What I don’t want, is to come across like I have to have the last word. Or, to sound like some sanctimonious prig who always thinks he knows better…or knows more. I want this to be a place where people feel invited to have a conversation. I value every comment, and I want to encourage that conversation, even if I disagree with someone’s position, my disagreement and my response are a part of a conversation and NOT meant to be seen as “the last word.”
I do not think of myself as someone with all the answers…hell, I don’t even think of myself as someone with even a decent grasp of SOME of the answers. I am a person who will write about what I’m thinking, and then enjoy talking about what other people have to say about those things.
I guess what I’m saying is that I have a terrible addiction to words. I use lots and lots and lots of them. If you write a 30 word comment, and I stitch in a 300 word response, please PLEASE don’t feel like I’m somehow talking over you…I’m just a talker; and I really can’t tell you how much I appreciate the chance to talk.

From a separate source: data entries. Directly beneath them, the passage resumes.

Relaxed structures from a DFT study of an O vacancy holding one H in amorphous In-Ga-Zn oxide (In:Ga:Zn = 3:1:2)

They can include metastable forms and reference structures, such as a clean host or a free molecule. Learned potentials proposed many of the starting structures, and made any amorphous part.

A periodic cell (Ga12HIn36O95Zn24, charge +1), relaxed in r2SCAN:
168
Lattice="12.8635 0 0 0 12.8635 0 0 0 12.8635" pbc="T T T"
Ga 12.006 9.949 0.144
Zn 3.134 5.768 0.243
O 10.118 9.803 0.238
In 3.684 12.249 0.2
O 6.462 1.423 0.288
Zn 4.16 8.797 0.3
O 6.111 8.84 0.327
In 12.774 4.614 0.422
O 12.022 7.991 0.351
O 10.915 3.355 0.487
O 1.401 3.262 0.691
O 4.384 4.104 0.744
O 1.275 6.362 0.789
O 2.995 10.304 0.858
O 3.498 1.289 0.977
Zn 8.333 1.335 1.188
In 6.933 10.662 1.183
O 7.941 3.447 1.275
In 6.346 6.844 1.259
O 4.207 7.074 1.254
In 9.609 4.784 1.383
O 8.524 12.058 1.367
O 8.557 6.848 1.479
O 0.14 0.676 1.559
O 5.286 11.889 1.59
Zn 11.6 2.065 1.721
O 0.011 10.491 1.709
Zn 1.846 1.861 1.913
O 11.567 5.485 2.03
In 5.44 1.045 2.095
In 12.669 7.313 2.236
Ga 1.75 10.168 2.195
O 10.019 1.06 2.56
Ga 4.449 4.265 2.554
O 7.805 9.475 2.653
O 6.068 5.309 2.828
Ga 8.889 7.999 2.93
O 10.724 8.185 2.941
O 1.714 8.498 3.017
Ga 9.292 12.209 2.987
O 3.016 5.152 3.229
In 3.412 7.2 3.19
In 12.626 12.296 3.206
O 7.242 1.405 3.296
O 4.889 2.665 3.314
In 7.389 3.519 3.341
O 12.117 2.937 3.434
O 9.484 4.023 3.466
O 1.704 11.512 3.495
O 10.825 11.435 3.687
O 2.071 2.008 3.773
O 5.144 7.802 4.069
In 11.424 4.943 4.189
O 0.165 6.605 4.178
Zn 10.944 9.58 4.186
O 8.059 11.835 4.316
In 10.39 2.059 4.41
O 8.008 7.375 4.388
Zn 7.446 9.95 4.502
Zn 1.71 5.3 4.622
Zn 3.716 1.916 4.707
Ga 0.597 2.326 4.762
O 12.405 0.715 4.924
In 6.385 6.18 4.908
Zn 7.459 0.641 5.106
Ga 2.59 11.564 5.097
O 3.977 12.763 5.079
O 6.719 4.098 5.205
In 1.149 8.238 5.249
H 12.413 9.502 5.306
O 9.373 9.671 5.322
O 0.436 4.178 5.397
O 2.74 6.853 5.396
O 10.403 6.209 5.573
O 2.752 9.73 5.564
O 9.351 0.875 5.765
Zn 9.518 11.659 5.79
In 4.513 8.582 5.944
O 10.725 3.455 5.953
O 6.24 9.715 5.958
In 8.98 7.836 6.224
O 4.294 2.442 6.506
O 1.245 1.984 6.617
O 7.899 6.064 6.709
O 5.259 6.687 6.688
O 1.644 11.835 6.673
Zn 11.717 6.714 6.82
O 6.594 0.867 6.919
In 6.298 3.115 6.939
In 0.016 0.195 7.129
In 4.533 0.216 7.055
In 9.469 4.776 7.08
O 0.548 7.429 7.125
Zn 11.814 9.817 7.064
O 11.176 11.636 7.125
Zn 3.332 6.309 7.232
In 12.461 3.57 7.261
Zn 9.837 1.719 7.523
O 10.638 8.345 7.505
O 8.396 11.448 7.476
O 8.411 3.07 7.747
O 4.47 11.125 7.85
O 3.403 8.367 7.915
In 6.741 10.147 7.894
In 2.415 10.3 7.921
O 11.72 1.722 7.992
In 2.694 2.816 7.951
O 11.37 5.21 8.034
O 7.822 8.391 8.214
In 6.656 6.45 8.31
O 3.213 4.828 8.416
Ga 7.501 0.185 8.521
O 0.355 9.795 8.51
Ga 9.925 11.68 8.55
O 3.564 1.002 8.749
O 6.168 4.286 8.67
O 0.895 3.596 8.908
Ga 0.255 7.969 8.888
O 9.3 0.482 9.02
O 9.046 6.044 9.348
O 6.56 11.65 9.307
In 9.67 8.333 9.423
O 0.302 12.662 9.358
Zn 7.572 3.132 9.545
O 6.776 1.342 9.831
O 1.609 7.143 9.821
Ga 4.765 11.201 9.838
Zn 1.616 5.1 9.942
O 5.362 6.566 9.922
O 10.349 10.479 9.856
O 2.838 10.953 9.938
In 12.756 1.995 9.966
Zn 4.583 4.737 9.985
O 11.633 7.535 9.971
In 3.814 7.94 9.959
Zn 2.149 0.03 10.131
O 10.99 3.345 10.092
Zn 12.384 10.951 10.117
Zn 4.84 1.401 10.17
In 11.089 5.418 10.174
O 5.349 9.451 10.152
O 1.967 1.881 10.75
O 4.872 3.063 11.099
In 8.083 5.842 11.178
O 8.465 8.089 11.219
O 4.771 12.502 11.245
O 8.147 3.644 11.279
O 2.977 5.007 11.337
O 0.012 5.391 11.337
Zn 6.89 9.293 11.329
O 0.259 9.574 11.469
Zn 6.907 0.196 11.592
In 10.035 2.43 11.614
Zn 2.05 10.26 11.642
O 12.033 1.456 11.813
In 0.749 7.417 11.811
O 2.88 8.408 11.766
O 7.467 11.112 11.963
O 8.949 0.782 12.139
O 1.715 12.226 12.149
In 3.008 2.966 12.214
O 9.972 5.798 12.204
O 11.682 11.669 12.19
In 9.53 11.622 12.252
O 6.538 5.632 12.47
Ga 0.079 0.108 12.608
In 6.352 3.505 12.621
In 9.891 7.795 12.848

A periodic cell (Ga12HIn36O95Zn24, charge +1), relaxed in HSE06:
168
Lattice="12.8635 0 0 0 12.8635 0 0 0 12.8635" pbc="T T T"
In 9.881 7.804 0.003
Ga 12.004 9.947 0.151
In 3.681 12.255 0.195
O 6.471 1.45 0.289
Zn 3.12 5.763 0.25
Zn 4.153 8.795 0.305
O 6.111 8.844 0.339
O 10.119 9.804 0.252
In 12.775 4.617 0.408
O 12.013 7.991 0.352
O 10.924 3.356 0.49
O 1.407 3.28 0.685
O 4.394 4.106 0.742
O 1.257 6.37 0.77
O 3.007 10.316 0.869
O 3.496 1.288 0.963
Zn 8.329 1.365 1.212
In 6.338 6.832 1.232
In 6.916 10.665 1.2
O 7.937 3.483 1.278
O 4.21 7.073 1.261
In 9.622 4.786 1.385
O 8.507 12.057 1.4
O 8.533 6.859 1.48
O 0.133 0.669 1.561
O 5.292 11.919 1.576
Zn 11.599 2.063 1.73
O 0.023 10.482 1.708
Zn 1.846 1.87 1.904
O 11.577 5.471 2.029
In 5.439 1.069 2.073
In 12.655 7.301 2.224
Ga 1.757 10.16 2.199
Ga 4.455 4.27 2.549
O 10.008 1.07 2.57
O 7.775 9.479 2.668
O 6.066 5.318 2.827
Ga 8.858 8.002 2.932
O 10.694 8.173 2.923
O 1.73 8.491 3.015
Ga 9.298 12.223 3.003
O 3.027 5.163 3.222
In 3.417 7.201 3.195
In 12.641 12.293 3.209
O 7.231 1.437 3.293
O 4.869 2.66 3.297
In 7.399 3.542 3.34
O 12.11 2.936 3.442
O 9.488 4.027 3.46
O 1.699 11.496 3.506
O 10.838 11.438 3.663
O 2.061 2.02 3.768
O 5.125 7.799 4.094
In 11.431 4.936 4.183
O 0.163 6.607 4.156
Zn 10.928 9.579 4.152
O 8.069 11.844 4.327
In 10.398 2.059 4.41
O 8.001 7.368 4.4
Zn 7.442 9.963 4.521
Zn 1.702 5.301 4.606
Zn 3.71 1.904 4.699
Ga 0.594 2.323 4.762
O 12.414 0.711 4.915
In 6.375 6.19 4.906
Zn 7.47 0.654 5.102
Ga 2.577 11.551 5.112
O 3.949 12.76 5.109
O 6.717 4.116 5.2
In 1.149 8.225 5.244
H 12.431 9.478 5.29
O 9.371 9.656 5.314
O 0.433 4.173 5.398
O 2.729 6.843 5.4
O 10.409 6.186 5.561
O 2.749 9.72 5.568
O 9.359 0.88 5.751
Y 5.419 10.439 25.844
O 5.508 5.464 26.174
O 3.663 11.573 26.174

A (111) slab (16 Ga, 16 O and 48 Y atoms), relaxed in r2SCAN with the first 30 atoms held:
80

I don’t confuse the amount of words I can say about a topic with being “right” about a topic; I’m just perpetually afraid that other people don’t draw that distinction.
So I’ve spent some time over the last couple of weeks actually drafting up a series of posts. I tend to work better that way: outlines, synopses, drafts; you’d think I have a “workflow” for this stuff all worked out! Anyway, before we start down that path, I realized that I need to set forth the rules I’ve been using for the last few years when it comes to comments.
These rules are the result of years of occasionally blogging on topics that bring out a different crowd from my usual collection of like-minded blog readers and fellow leaky-brain ramblers. More than ninety-nine percent of my non-spam comments are approved. Hell, even the occasional spam comment is approved just because it’s sorta funny in an ironic way. So these rules very rarely come in to play. But when you need them, you REALLY need them; so what follows are my time tested criteria for why I won’t approve your comment:
- No Punctuation.
- Comments in ALL CAPS.
- Comments longer than the original post.
- Comments that reference more than three verses from the religious works of your choice.
- Comments that actually include entire citations from the religious works of your choice.
- Comments that insult either my position or the position of other commenters. I reserve the right to decide the difference between ardent disagreement and out-and-out insulting.
- Obvious Trolling.
- (corollary to # 7) Obvious Troll-Baiting.
- Having a worse potty-mouth than I do. I have been known to edit particularly foul-mouthed comments, substituting humorous non-swear words and phrases (or archaic and out-of-vogue ones) for over-used examples from our current spoken English. I do this rarely. Generally I just hit delete.
- Using the “C” word (and no, I’m not talking about “crap”) under any circumstances. Why is this different from #9? Because all other criteria are flexible, this one is not.
As I point out in rule 10, these are basically criteria, not hard rules. I’m likely to let a reasonable comment that only breaks the first rule pass if the comment is short, and the intent is clear and vitriol free. Likewise with a comment that seems reasonable except for the (perhaps accidental?) use of the caps-lock key. I myself have posted comments that were longer than the original post, so the third one is highly flexible…but not if it’s trolling, quotes the Koran for 33 verses, or if seven hundred of its thousand words can’t be repeated on broadcast television before the watershed hour.
Also, these rules essentially only apply to new commenters. If you’ve been approved, commented consistantly in the past, and have a generally reasonably position that you are defending ardently in a way that bends these criteria, I’m VERY unlikely to revoke your comment.
Except for rule 10. Break rule 10 and I will delete your comment and assign you to the spam filter for all time.